Unfortunately thats what I call finger trouble, as I was saying this
is my first attempt at a Ruby application and was wondering if there
is a more efficient method for what I am trying to achieve. Would
using f.each_line and using a block be better?

Thanks,
Kev

Kev · March 9, 2007, 10:47am

2007/3/9, Kev [email protected]:

end

Unfortunately thats what I call finger trouble, as I was saying this
is my first attempt at a Ruby application and was wondering if there
is a more efficient method for what I am trying to achieve. Would
using f.each_line and using a block be better?

Efficiency is ok. Using the block form of File.open is safer, i.e.
the file is always closed - even in case of error. But you should not
use a class variable, use @store instead.

And you can make your life easier by using CSV lib. Then it becomes a
one liner:

10:41:07 [~]: cat x
a,b
d,b;c

10:41:08 [~]: ruby -r csv -r enumerator -e ‘p CSV.to_enum(:open, “x”,
“r”, “;”).inject({}) {|h,(k,v)| h[k]=v; h}’
{“a,b”=>nil, “d,b”=>“c”}

10:41:32 [~]: ruby -r csv -r enumerator -e ‘p CSV.to_enum(:open, “x”,
“r”, “,”).inject({}) {|h,(k,v)| h[k]=v; h}’
{“a”=>“b”, “d”=>“b;c”}

CSV.foreach uses “,” as default separator:

10:41:49 [~]: ruby -r csv -r enumerator -e ‘p CSV.to_enum(:foreach,
“x”).inject({}) {|h,(k,v)| h[k]=v; h}’
{“a”=>“b”, “d”=>“b;c”}

Explanation: CSV.foreach yiels every record to the block. By using
to_enum (which is part of “enumerator”) you can treat the CSV reader
like any Enumerable.

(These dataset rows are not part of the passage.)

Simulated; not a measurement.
{"formula": "FeF2", "space_group": "Pbcn", "property": "band gap and magnetic moments under pressure", "method": {"name": "r²SCAN+U (U = 2.5 eV on Fe), from cells of slightly less and more volume with the shape and atoms relaxed, at 0 K", "program": "dft", "known_error": "In our tests of r²SCAN on nine mostly stiff crystals without moments, the gap's dE/d ln V was on average 1.0 eV from the measured one and its dE/dP 7 meV per GPa, though a soft crystal's error per GPa can be many times that, and those tests say nothing of a magnet's slopes."}, "notes": ["The remaining notes are on the crystal's structure and ground state.", "In our tests on five chlorides and bromides, the gap in r²SCAN with a U was up to 1.5 eV too narrow. We have tested no fluoride, whose gap may be several eV too narrow.", "r²SCAN+U can choose the wrong magnetic order, or give one to a crystal that really has none."], "caution": "Some of these results are doubtful; see the notes after them.", "structure": {"cell": {"a": 4.819, "b": 5.621, "c": 5.411}, "sites": [["Fe", "4c", 0, 0.1556, 0.25], ["F", "8d", 0.2281, 0.1189, 0.5836]], "relaxed_in": "r²SCAN+U (U = 2.5 eV on Fe)", "starting_structure": "a calculated one from the Alexandria database"}, "values": {"gap_slope_with_pressure_meV_per_GPa": 7.9, "gap_slope_with_log_volume_eV": -0.79, "least_direct_gap_slope_with_log_volume_eV": -0.79, "log_moment_slope_with_log_volume": 0.05, "hydrostatic_bulk_modulus_GPa": 100}, "measured": ["Measured on FeF2 (P42/mnm): bulk modulus 100 GPa.", "Measured on FeF2 (rutile, P42/mnm): bulk modulus 99.6 GPa (isothermal, converted from adiabatic, ultrasonic).", "Measured on FeF2 (rutile, P42/mnm): bulk modulus 100 GPa (single crystal, 298 K, isothermal, K' fixed at 4.65, X-ray diffraction compression)."], "ground_state": {"method": "r²SCAN+U", "program": "dft", "energy_above_hull_meV_per_atom": 24, "band_gap_eV": 2.78, "magnetic_order": "antiferromagnetic"}, "notes_on_the_results": {"notes": ["With 2% less and more volume (steps of 0.02 in ln V), and the shape and atoms relaxed, in the same magnetic order, the pressure changes by +2.08 and −1.94 GPa, which is a bulk modulus of 100 GPa. Each 1% of volume changes a by 0.45%, b by 0.31% and c by 0.23%.", "The r²SCAN+U gap changes by +16 meV when squeezed and by −16 meV when stretched, so dE/d ln V is −0.79 eV and dE/dP is 7.9 meV per GPa.", "The gap stays direct, so the least direct gap has nearly the same slope.", "The integral of the spin density's size, which is 1.29 μB per atom, changes by −0.10% when squeezed and by +0.10% when stretched, so d ln m/d ln V is 0.05.", "A small strain leads to a lower energy, so the structure may be unstable, and these results are for it with its symmetry kept.", "A slope of under 1 eV in the volume is within the method's error, so even its sign is unsure.", "The remaining notes are on the crystal's structure and ground state.", "The crystal lies 24 meV per atom above another structure of this formula, a measured one (COD 9007536) in space group P4_2/mnm."]}, "run_times": {"this_property": ["r²SCAN+U relaxation in a fixed cell, 6 runs (12 atoms, 250 k-points, spin-polarised): from 13 s (2 steps) to 42 s (4 steps) on 16 vCPUs, summing to 2.6 min.", "r²SCAN+U single point with band energies, 3 runs (12 atoms, 250 k-points, spin-polarised): from 9 s (bands at 46 k-points) to 32 s (bands at 47 k-points) on 16 vCPUs, summing to 61 s.", "Together these used 57 vCPU-minutes."]}}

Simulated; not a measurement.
{"formula": "BiTeO4F", "space_group": "C2/m", "property": "refractive index and optical absorption", "method": {"name": "r²SCAN by independent particles, moved to HSE06's gap, without excitons, local fields, phonons or spin–orbit coupling", "program": "dft", "known_error": "In our tests on 54 crystals with direct gaps over 1.2 eV, it missed the refractive index measured below the gap by 3% on average, while Abbe numbers were about a quarter too high, and absorption near the edge was often only half the measured."}, "notes": ["If p, d or f levels of Bi and Te form a band edge, spin–orbit coupling mixes them, which can brighten a weak or forbidden transition, though not one that parity forbids, and can shrink the spread between polarisations.", "The onsets share the error of HSE06's gap. In our tests on 56 compounds of Tl, Pb or Bi, HSE06 without spin–orbit coupling missed the measured gap by 0.5 eV on average, and was usually too wide.", "Coordinates of k are in the reciprocal axes of the conventional cell.", "The remaining notes are on the crystal's structure and ground state.", "With spin–orbit coupling a gap in r²SCAN is usually too narrow, so it needn't be nearer the real one than the gap without."], "caution": "Some of these results are doubtful; see the notes after them.", "structure": {"cell": {"a": 9.622, "b": 7.41, "c": 7.114, "beta": 106.3}, "sites": [["Bi", "4i", 0.2, 0, 0.1308], ["Te", "4i", 0.3516, 0, 0.7062], ["O", "4i", 0.2223, 0, 0.4648], ["O", "4i", 0.4599, 0, 0.2865], ["O", "8j", 0.1889, 0.3136, 0.1485], ["F", "4i", 0.0209, 0, 0.8316]], "relaxed_in": "r²SCAN", "starting_structure": "a calculated one from the Alexandria database"}, "values": {"refractive_index_at_long_wavelengths": 1.94, "electronic_permittivity": 3.76, "refractive_index_at_589_nm": 2.01, "refractive_index_at_589_nm_by_polarisation": {"at 21° from c": 1.98, "along b": 2.02, "at 37° from a": 2.03}, "birefringence_at_long_wavelengths": 0.036, "birefringence_at_589_nm": 0.042, "abbe_number": 17, "onset_of_direct_absorption_at_1_per_μm_eV": 3.64, "onset_above_band_gap_eV": 0.02, "onset_of_direct_absorption_at_10_per_μm_eV": 3.96, "direct_absorption_at_589_nm_per_μm": 0, "efficiency_of_an_ideal_solar_cell_0.5_μm_thick_by_direct_absorption_percent": 0.7}, "ground_state": {"method": "r²SCAN", "program": "dft", "energy_above_hull_meV_per_atom": 138, "magnetic_order": "none"}, "notes_on_the_results": {"notes": ["Every transition is moved up by 0.86 eV, which makes the least direct gap 3.63 eV, as in HSE06. That is also its band gap.", "The transition across r²SCAN's least direct gap, at a point near k = (0.02, 0.5, −0.5), is weak: its Kane energy 2|p|²/m is 0.92 eV, as a mean over polarisations. The first transition at that point whose mean Kane energy is 1 eV or more lies 0.29 eV higher.", "Some polarisation reaches 1 per μm at 3.63 eV, and at 3.88 eV all of them do, a spread of 0.25 eV. The first polarisation lies along b and the last at 23° from c, 90° apart.", "Up to 11 eV, the mean ε₂, smoothed by 0.1 eV, has peaks of 3.4 at 4.2 eV, 3.7 at 5.5 eV and 4.4 at 8.8 eV.", "Spin–orbit coupling, which is left out, narrows the least direct gap by 0.26 eV, and may move the onsets by as much.", "The remaining notes are on the crystal's structure and ground state.", "Without spin–orbit coupling, a wide gap in r²SCAN of an oxide of Bi is typically within about 10% of the measured edge of absorption."]}, "run_times": {"this_property": ["HSE06 single point with band energies (14 atoms, 45 k-points, bands at 7 k-points): 21 s on 16 vCPUs (AMD EPYC).", "r²SCAN single point with independent-particle optics (14 atoms, 75 k-points, 111 bands, k·p interpolation between the k-points): 40 s on 4 vCPUs (AMD EPYC).", "r²SCAN single point with independent-particle optics (14 atoms, 75 k-points, 1 k-point for the optics, 25 empty bands): 20 s on 4 vCPUs (AMD EPYC).", "Together these used 9.6 vCPU-minutes."]}}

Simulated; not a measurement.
{"formula": "BaAg2O2", "space_group": "I4_1/amd", "property": "relaxed structure and formation energy", "method": {"name": "r²SCAN", "program": "dft", "known_error": "On oxides and halides in our tests, it missed measured formation enthalpies by 0.07 eV per atom and volumes by 1% on average. Its competing phases and elements may have used any of our builds. Put on one zero, their energies agreed within 0.13 meV per atom in nine of ten, but about one magnetic run in fifty ended in another state."}, "notes": ["A learned potential took the relaxation's first steps, and DFT finished it. No distortion of lower symmetry was looked for, except any that an order of spins or orbitals brings, so the crystal may be unstable against one.", "The hull is built from a list of measured and predicted phases of these elements, in the same method. Most of those were relaxed by a learned potential and then loosely by DFT, which in a few left the potential's cell as it was.", "In our tests the cohesive energies of 22 transition metals missed by 0.4 eV per atom on average, and a compound carries its elements' errors in proportion.", "The formation energy is relative to fcc Ag, bcc Ba and O₂ molecules.", "Our list of phases has no other structure of this formula, so none was compared.", "The relaxed crystal is itself among the listed phases, one from the Materials Project.", "r²SCAN puts Cu's and Ag's filled d levels too high, so such a compound's gap is typically 0.8 to 1.5 eV too narrow, and can close."], "values": {"formation_energy_eV_per_atom": -1.279, "energy_above_hull_meV_per_atom": 17, "cohesive_energy_eV_per_atom": 3.97, "band_gap_eV": 2.17, "gap_is_direct": true, "least_direct_gap_eV": 2.17, "density_g_per_cm3": 6.9, "volume_Å3_per_atom": 18.54, "magnetic_order": "none", "dimensions_of_bonding": 3, "is_polar": false, "nearest_neighbours_Å": {"Ag–O": 2.08, "Ba–O": 2.58}, "neighbours": {"Ag": "2 O at 2.08 Å (180° apart) and 2 Ag at 2.93 Å", "Ba": "6 O (2 at 2.58 and 4 at 2.93 Å, the nearest two 180° apart) [BaO₆ octahedron, uneven bonds]", "O": "2 Ag at 2.08 Å (90° apart) and 3 Ba (1 at 2.58 and 2 at 2.93 Å)"}, "shortest_distances_of_other_pairs_Å": {"Ag–Ba": 3.54, "Ba–Ba": 3.99}, "lowest_mixture_of_other_formulas": [{"formula": "BaAgO2", "space_group": "P4/mmm", "share_of_atoms": 0.8, "formation_energy_eV_per_atom": -1.62, "structure_is_from": "the Materials Project"}, {"formula": "Ag", "share_of_atoms": 0.2}], "energy_above_that_mixture_meV_per_atom": 17}, "structure": {"origin_choice": 2, "cell": {"a": 5.856, "c": 10.813}, "sites": [["Ag", "8c", 0, 0, 0], ["Ba", "4b", 0, 0.25, 0.375], ["O", "8e", 0, 0.25, 0.1363]], "relaxed_in": "r²SCAN", "before_relaxation": {"source": "a calculated one from the Materials Project", "space_group": "I4_1/amd", "origin_choice": 2, "cell": {"a": 5.864, "c": 10.902}, "sites": [["Ag", "8c", 0, 0, 0], ["Ba", "4b", 0, 0.25, 0.375], ["O", "8e", 0, 0.25, 0.1348]]}}, "notes_on_the_results": {"notes": ["Through its 6 O, Ba shares edges with 4 Ba, and corners with 4 Ba (Ba–O–Ba 175°). That count leaves out Ag.", "No moments survive from a start with parallel spins.", "The band gap is direct, at Γ."]}, "run_times": {"relaxation_and_ground_state": ["r²SCAN single point, 2 runs (10 atoms): 6 s (75 k-points, spin-polarised) and 7 s (200 k-points) on 4 vCPUs.", "r²SCAN relaxation (10 atoms, 75 k-points, 5 steps): 14 s on 4 vCPUs (Intel Xeon Platinum 8488C).", "r²SCAN single point with band energies, 2 runs (10 atoms, 75 k-points): 8 s (bands at 3 k-points) and 32 s (bands at 38 k-points) on 4 vCPUs.", "Together these used 4.5 vCPU-minutes."]}}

With #inhect, a value is passed as first
parameter to the block and the block result is passed to the next
invocation to the block. In this case the hash which is stuffed into
#inject is simply passed on and on and is ultimately the result of
#inject. “p” then prints it.

Kind regards

robert

Kev · March 9, 2007, 11:25am

Excellent.

Thank you Robert.

Kev · March 9, 2007, 11:30am

Well, your code is more or less okay. It may be buggy in that you are
also storing the \n (end of line) character. You probably need
something like:
@@store[temp[0]] = temp[1].chomp
to remove the it.

You can avoid checking if the file exists (if it does not, an Errno
exception will be raised and propagated upstream). Let the
application, instead of your class, deal with what’s probably a user
error (providing a missing file).
You can also avoid the file close by doing it in a block (let ruby’s C
code automatically do the file close) and you can use IO#foreach
(File#foreach) for iterating thru each line more easily.
If you know you won’t have files that won’t fit in memory, you can
read all your text into a string or array in a single go (this is
usually called slurping), which can also speed things up a little in
some cases.

Here are some examples of doing the same thing written in different
ways:

require ‘yaml’

class ReaderYAML
def initialize(file)
# slurp the whole file into a string
lines = File.read(file)
# change commas to : (yaml hash representation)
lines.gsub!(/,/, ‘:’)
# create the hash thru yaml
@h = YAML::load(lines)
end
end

require ‘csv’

class ReaderCSV
def initialize(file)
# read the file as a CSV file, flatten the resulting array and
# make it a hash
@h = Hash[*(CSV.read(file).flatten)]
end
end

class ReaderCommas
def initialize(file)
@h = {}
# slurp the file into an array
lines = File.readlines(file)
# process each line
lines.each { |line|
key, value = line.chomp.split(’,’)
@h[key] = value
}
end
end

class ReaderCommasBigFile
def initialize(file)
@h = {}
File.foreach(file) do |line|
key, val = line.chomp.split(’,’)
@h[key] = val
end
end
end

h = ReaderYAML.new(‘csv.txt’)
p h

h2 = ReaderCSV.new(‘csv.txt’)
p h2

h3 = ReaderCommas.new(‘csv.txt’)
p h3

h4 = ReaderCommasBigFile.new(‘csv.txt’)
p h4

require ‘benchmark’

n = 5000
Benchmark.bm(5) do |b|
b.report(‘big’) { n.times do ReaderCommasBigFile.new(‘csv.txt’);
end }
b.report(‘file’) { n.times do ReaderCommas.new(‘csv.txt’); end }
b.report(‘csv’) { n.times do ReaderCSV.new(‘csv.txt’); end }
b.report(‘yaml’) { n.times do ReaderYAML.new(‘csv.txt’); end }
end

The YAML version does not do exactly the same as the others, but
depending on your data, it might still be what you want. It also
works for a very simple key/value pair per line. Albeit YAML involves
a little bit more work, it is still pretty optimized and will turn
numeric data automatically into the appropriate ruby numeric class.
CSV automatically deals with comma separated files for you, albeit it
is somewhat slow.

Anyway, hope that gives you some ideas. Overall, unless you are
dealing with huge files, you should not worry too much about speed
while writing your class.

Kev · March 9, 2007, 11:55am

gga,

Thank you for the code,
I will go away and digest.

Cheers,
Kev